Normalization

Weight Standardization is a normalization technique that smooths the loss landscape by standardizing the weights in convolutional layers. Different from the previous normalization methods that focus on activations, WS considers the smoothing effects of weights more than just length-direction decoupling. Theoretically, WS reduces the Lipschitz constants of the loss and the gradients. Hence, WS smooths the loss landscape and improves training.

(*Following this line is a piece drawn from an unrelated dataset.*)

Simulation summary

Calculations on perovskite LaScO3 ((001) film at +3% biaxial strain, space group P21/m) with r2SCAN+rVV10 (remark: not checked against measurements) yield a total-energy difference (strained minus stress-free cell) of 107.7 meV per formula unit and an average in-plane stress σ$_{avg}$ (> 0 for tension) of 8.3 GPa. Calculations on perovskite-type SrZrO$_{3}$ ((001)-oriented film under +1% biaxial strain, Pnma phase) with LDA (remark: not checked against measurements) yield a total-energy difference (strained minus stress-free cell) of 12.8 meV per formula unit and an average in-plane stress σ$_{avg}$ (> 0 for tension) of 3.0 GPa. With r2SCAN+rVV10, we obtain for oxygen-deficient Al-doped rutile TiO$_{2}$ (2 Ti-site Al and 1 O vacancy in 16 f.u.) (most stable configuration found, (101)-oriented film, +1% in-plane biaxial strain, P1 symmetry) (remark: not checked against measurements; the rutile cell can't hold a distortion that may lower it; for one orientation of the dopants) a total-energy difference (strained minus stress-free cell) of 6.7 meV per formula unit and an average in-plane stress σ$_{avg}$ (> 0 for tension) of 3.3 GPa. With LDA, we obtain for r-TiO$_{2}$ (rutile phase) (C2/m structure, (111) layer retaining 50% of its full misfit strain on RuO$_{2}$) (remark: not checked against measurements; its symmetry isn't settled) a total-energy difference (strained minus stress-free cell) of 7.8 meV per formula unit, an average in-plane stress σ$_{avg}$ (> 0 for tension) of -2.3 GPa, an in-plane misfit strain from the basal lattice constant (tensile positive) of -1.33 % and an in-plane strain ε$_{c}$ imposed through lattice constant c (tensile > 0) of 2.71 %. With LDA, we obtain for perovskite-type LaLuO$_{3}$ (P21/m phase, (001) film, biaxial strain of -2%) (remark: not checked against measurements) a total-energy difference (strained minus stress-free cell) of 51.0 meV per formula unit and an average in-plane stress σ$_{avg}$ (> 0 for tension) of -6.0 GPa. With PBEsol, we obtain for rutile TiO2 with 2 Al for Ti and 1 O vacancy in 8 formula units (lowest arrangement found, (110) film strained 50% of the way to the lattice of IrO2, space group Cm) (remark: not checked against measurements) a total-energy difference (strained minus stress-free cell) of 33.0 meV per formula unit, an average in-plane stress σ$_{avg}$ (> 0 for tension) of 5.3 GPa, an in-plane misfit strain from the basal lattice constant (tensile positive) of -0.83 % and an in-plane strain ε$_{c}$ imposed through lattice constant c (tensile > 0) of 3.51 %. With PBEsol, we obtain for RP Ba$_{2}$TiO$_{4}$ (I4/mmm phase, (001) film, biaxial strain of -2%) (remark: not checked against measurements) a total-energy difference (strained minus stress-free cell) of 58.5 meV per formula unit and an average in-plane stress σ$_{avg}$ (> 0 for tension) of -5.0 GPa. Calculations on B1 MgO with 1 substitutional Be on the Mg sublattice per 16-formula-unit supercell ((001) film, +1% epitaxial strain, Cm phase) with r2SCAN+rVV10 (remark: not checked against measurements) yield a total-energy difference (strained minus stress-free cell) of 3.5 meV per formula unit and an average in-plane stress σ$_{avg}$ (> 0 for tension) of 3.0 GPa. With LDA, we obtain for rutile TiO2 with 1 Si for Ti in 8 formula units ((110) film at -2% biaxial strain, space group C2/m) (remark: not checked against measurements; for one orientation of the dopants) a total-energy difference (strained minus stress-free cell) of 47.1 meV per formula unit and an average in-plane stress σ$_{avg}$ (> 0 for tension) of -13.1 GPa. Calculations on r-TiO$_{2}$ (rutile phase) (C2/c structure, (111) layer retaining 25% of its full misfit strain on MoO$_{2}$) with PBEsol (remark: not checked against measurements) yield a total-energy difference (strained minus stress-free cell) of 5.1 meV per formula unit, an average in-plane stress σ$_{avg}$ (> 0 for tension) of 2.3 GPa, an in-plane misfit strain from the basal lattice constant (tensile positive) of 1.37 % and an in-plane strain ε$_{c}$ imposed through lattice constant c (tensile > 0) of -1.41 %. With r2SCAN+rVV10, we obtain for the 8-formula-unit SrTiO$_{3}$ perovskite supercell with 4 Ba substituted for Sr (one quasi-random cell, (001) film at +3% biaxial strain, space group Ama2) (remark: not checked against measurements; for one orientation of the dopants) a total-energy difference (strained minus stress-free cell) of 57.5 meV per formula unit and an average in-plane stress σ$_{avg}$ (> 0 for tension) of 4.6 GPa. Calculations on the 8-formula-unit SrTiO$_{3}$ perovskite supercell with 4 Ca substituted for Sr (one quasi-random cell, (001) film at 0% biaxial strain, space group Pm) with PBEsol (remark: not checked against measurements; the perovskite cell's tilts and polarity may come from its cation order; for one orientation of the dopants) yield a total-energy difference (strained minus stress-free cell) of 4.6 meV per formula unit. Calculations on RP Ba$_{3}$Hf$_{2}$O$_{7}$ (I4/mmm phase, (001) film, biaxial strain of 0%) with PBEsol (remark: not checked against measurements) yield a total-energy difference (strained minus stress-free cell) of 0.0 meV per formula unit and an average in-plane stress σ$_{avg}$ (> 0 for tension) of 0.0 GPa. With PBEsol, we obtain for Ruddlesden-Popper Sr3Ti2O7 ((001) film at 0% biaxial strain, space group I4/mmm) (remark: not checked against measurements) a total-energy difference (strained minus stress-free cell) of 0.0 meV per formula unit and an average in-plane stress σ$_{avg}$ (> 0 for tension) of 0.0 GPa. Calculations on r-TiO$_{2}$ (rutile phase) (P21/c phase, (101) film, biaxial strain of -1%) with PBEsol (remark: not checked against measurements) yield a total-energy difference (strained minus stress-free cell) of 7.1 meV per formula unit and an average in-plane stress σ$_{avg}$ (> 0 for tension) of -3.8 GPa. With r2SCAN+rVV10, we obtain for perovskite SrTiO3 with 1 Zr for Ti in 4 formula units ((001) film at -2% biaxial strain, space group P4) (remark: not checked against measurements; for one orientation of the dopants) a total-energy difference (strained minus stress-free cell) of 22.2 meV per formula unit and an average in-plane stress σ$_{avg}$ (> 0 for tension) of -4.4 GPa. With r2SCAN+rVV10, we obtain for perovskite SrTiO3 with 3 Ba for Sr in 4 formula units (lowest arrangement found, (001) film at +3% biaxial strain, space group Pmm2) (remark: not checked against measurements; for one orientation of the dopants) a total-energy difference (strained minus stress-free cell) of 47.8 meV per formula unit and an average in-plane stress σ$_{avg}$ (> 0 for tension) of 4.1 GPa. With LDA, we obtain for perovskite-type CaTiO$_{3}$ (P21/m phase, (001) film, biaxial strain of -1%) (remark: not checked against measurements) a total-energy difference (strained minus stress-free cell) of 11.7 meV per formula unit and an average in-plane stress σ$_{avg}$ (> 0 for tension) of -3.8 GPa. Calculations on RP Sr$_{5}$Ti$_{4}$O$_{13}$ ((001) film clamped to the lattice of SrMoO3, space group Cmc21) with PBEsol (remark: not checked against measurements) yield a total-energy difference (strained minus stress-free cell) of 103.5 meV per formula unit, an average in-plane stress σ$_{avg}$ (> 0 for tension) of 3.4 GPa and an applied in-plane strain ε$_{∥}$ (biaxial, tensile > 0) of 1.68 %. Calculations on rutile TiO$_{2}$ codoped with 1 Al_Ti and 1 Ta_Ti per 8 f.u. (most energetically favorable configuration examined, (101) film epitaxially constrained to the MoO$_{2}$ lattice, symmetry P1) with r2SCAN+rVV10 (remark: not checked against measurements; for one orientation of the dopants) yield a total-energy difference (strained minus stress-free cell) of 110.6 meV per formula unit, an average in-plane stress σ$_{avg}$ (> 0 for tension) of 11.7 GPa, an in-plane misfit strain from the basal lattice constant (tensile positive) of 5.84 % and an in-plane strain ε$_{c}$ imposed through lattice constant c (tensile > 0) of -5.96 %. Calculations on TiO$_{2}$ anatase (P41212 phase, epitaxially strained in the (001) plane to match SrRuO$_{3}$) with PBEsol (remark: not checked against measurements) yield a total-energy difference (strained minus stress-free cell) of 68.8 meV per formula unit, an average in-plane stress σ$_{avg}$ (> 0 for tension) of 8.2 GPa and an applied in-plane strain ε$_{∥}$ (biaxial, tensile > 0) of 3.46 %. With LDA, we obtain for r-TiO$_{2}$ (rutile phase) (P21/c structure, (101) layer retaining 50% of its full misfit strain on RhO$_{2}$) (remark: not checked against measurements) a total-energy difference (strained minus stress-free cell) of 4.4 meV per formula unit, an average in-plane stress σ$_{avg}$ (> 0 for tension) of -3.0 GPa, an in-plane misfit strain from the basal lattice constant (tensile positive) of -1.35 % and an in-plane strain ε$_{c}$ imposed through lattice constant c (tensile > 0) of 2.43 %. With LDA, we obtain for perovskite-type BaSnO$_{3}$ (R$\bar{3}$c phase, (111) film, biaxial strain of 0%) (remark: not checked against measurements; its symmetry isn't settled) a total-energy difference (strained minus stress-free cell) of 0.0 meV per formula unit and an average in-plane stress σ$_{avg}$ (> 0 for tension) of -0.1 GPa. Calculations on rutile TiO2 with 2 Al for Ti and 1 O vacancy in 8 formula units (lowest arrangement found, (110) film strained 50% of the way to the lattice of RuO2, space group Cm) with LDA (remark: not checked against measurements) yield a total-energy difference (strained minus stress-free cell) of 19.1 meV per formula unit, an average in-plane stress σ$_{avg}$ (> 0 for tension) of 4.1 GPa, an in-plane misfit strain from the basal lattice constant (tensile positive) of -0.82 % and an in-plane strain ε$_{c}$ imposed through lattice constant c (tensile > 0) of 2.57 %.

In Weight Standardization, instead of directly optimizing the loss $\mathcal{L}$ on the original weights $\hat{W}$, we reparameterize the weights $\hat{W}$ as a function of $W$, i.e. $\hat{W}=\text{WS}(W)$, and optimize the loss $\mathcal{L}$ on $W$ by SGD:

$$ \hat{W} = \Big[ \hat{W}_{i,j}~\big|~ \hat{W}_{i,j} = \dfrac{W_{i,j} - \mu_{W_{i,\cdot}}}{\sigma_{W_{i,\cdot}+\epsilon}}\Big] $$

$$ y = \hat{W}*x $$

where

$$ \mu_{W_{i,\cdot}} = \dfrac{1}{I}\sum_{j=1}^{I}W_{i, j},~~\sigma_{W_{i,\cdot}}=\sqrt{\dfrac{1}{I}\sum_{i=1}^I(W_{i,j} - \mu_{W_{i,\cdot}})^2} $$

Similar to Batch Normalization, WS controls the first and second moments of the weights of each output channel individually in convolutional layers. Note that many initialization methods also initialize the weights in some similar ways. Different from those methods, WS standardizes the weights in a differentiable way which aims to normalize gradients during back-propagation. Note that we do not have any affine transformation on $\hat{W}$. This is because we assume that normalization layers such as BN or GN will normalize this convolutional layer again.